Oral Transmission on the Thin-Grass Booklet by 頼瑜 (撰)

About the work

A massive twenty-one fascicle ritual oral-transmission record by 頼瑜 Raiyu (1226–1304) — by extent the largest of his Daigo Sanbō-in ritual-handbook series. The transmission was received at the Daigo-ji Hō’on-in beginning on Kōchō 2 / Jinjutsu 1 (1262), 1st month, 9th day (弘長二年壬戌正月九日) in the Sanbō-in Sho-ryū Henchi-in-fuhō (三寶院正流遍智院付法) lineage. The internal title gives 薄雙紙遍知院御記口決第一 (“Thin-Paper Booklets, Henchi-in Personal Record, Oral Transmission, First”).

Abstract

Dating: explicit colophon — Kōchō 2 (1262), 1st month, 9th day — places the transmission to Raiyu (age 37) at the Daigo-ji Hō’on-in. The twenty-one fascicles were compiled over the subsequent years; Raiyu’s death in 1304 sets the latest possible terminus.

Etymology of the title (master’s oral-instruction): “In ancient times these were called origami (folded papers). On the folded-papers were noted the seed-syllables, three-sacred-deities, mudrās and mantras for the transmissions. Recently, however, the late Sōjō [Henchi-in Sōjō] bound the folded-papers together; following the usage he wrote down the deity-method-citations, dedicating a separate booklet for each deity to serve as the transmission-master copy. These are then called usu-zōshi (thin booklets) — that is this present work.”

Method: a comprehensive ritual-handbook organized deity-by-deity. Each fascicle treats a distinct honzon (root-deity) of Shingon ritual practice — Acalanātha, Mahāvairocana, the Five Wisdom Buddhas, the various Vidyārāja (明王), the Eight Great Bodhisattvas, the Twelve Devas, etc. — with the full ritual-sequence (mudrā, mantra, visualisation, honzon iconography, ritual-purpose) and the corresponding oral-instructions of the master.

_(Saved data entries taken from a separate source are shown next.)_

{"formula": "amorphous Sr49Ti28La12Si11 oxide", "xc": "ML-r²SCAN", "remark": "a learned potential made the glass", "per-atom formation energy [eV atom⁻¹]": -3.2}
{"formula": "a-Ga26Ge18S56 (at.%)", "xc": "ML-r2SCAN+D3", "remark": "a learned potential made the glass", "per-atom formation energy [eV atom⁻¹]": -0.5}
{"formula": "a-Al2O3–SiO2–SrO–TiO2 (27.4 mol% Al2O3, 43.3 mol% SiO2, 17.8 mol% SrO, 11.5 mol% TiO2)", "xc": "ML-r²SCAN", "remark": "a learned potential made the glass", "per-atom formation energy [eV atom⁻¹]": -3.1}
{"formula": "a-Ga38Si41Sb21 (at.%)", "xc": "ML-r2SCAN+D3", "remark": "a learned potential made the glass", "per-atom formation energy [eV atom⁻¹]": -0.3}
{"formula": "a-SiO2–TiO2 (62 mol% SiO2, 38 mol% TiO2)", "xc": "ML-r²SCAN", "remark": "a learned potential made the glass", "per-atom formation energy [eV atom⁻¹]": -2.9}
{"formula": "a-Ge14As32Se54 (at.%)", "xc": "ML-r2SCAN+D3", "remark": "a learned potential made the glass", "per-atom formation energy [eV atom⁻¹]": -0.1}
{"formula": "a-Ga16As21Te10S53 (at.%)", "xc": "ML-r2SCAN+D3", "remark": "a learned potential made the glass", "per-atom formation energy [eV atom⁻¹]": -0.3}
{"formula": "a-Sr0.4Si0.33Mg0.27O0.92N0.27", "xc": "ML-r²SCAN", "remark": "a learned potential made the glass", "per-atom formation energy [eV atom⁻¹]": -2.6}
{"formula": "a-Ta2O5–Al2O3 (87 mol% Ta2O5, 13 mol% Al2O3)", "xc": "ML-r²SCAN", "remark": "a learned potential made the glass", "per-atom formation energy [eV atom⁻¹]": -2.9}
{"formula": "a-Si0.52Al0.26Ta0.18Ti0.04O1.79N0.11", "xc": "ML-r²SCAN", "remark": "a learned potential made the glass", "per-atom formation energy [eV atom⁻¹]": -2.8}
{"formula": "a-Ge13As26Te61 (at.%)", "xc": "ML-r2SCAN+D3", "remark": "a learned potential made the glass", "per-atom formation energy [eV atom⁻¹]": 0.1}
{"formula": "amorphous Ta40Sb38La22 oxide", "xc": "ML-r²SCAN", "remark": "a learned potential made the glass", "per-atom formation energy [eV atom⁻¹]": -2.7}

Transmission protocol: the opening Q&A — “What is the transmission-procedure?” — describes the rite by which the master-and-disciple, contemplating respectively Mahāvairocana and Vajrasattva, mutually visualise each other in the seed-syllable [A] and [Vaṃ] at the heart, in imitation of the iron-stūpa transmission of the dharma.

Significance: the most extensive of Raiyu’s late-Kamakura Shingon ritual-scholastic compilations and a principal documentary source for the Daigo Sanbō-in Henchi-in transmission-lineage.

Translations and research

  • No substantial Western-language translation located.
  • For the Sanbō-in Henchi-in transmission lineage: Kushida Ryōkō, Zoku Shingon Mikkyō seiritsu katei no kenkyū (1979).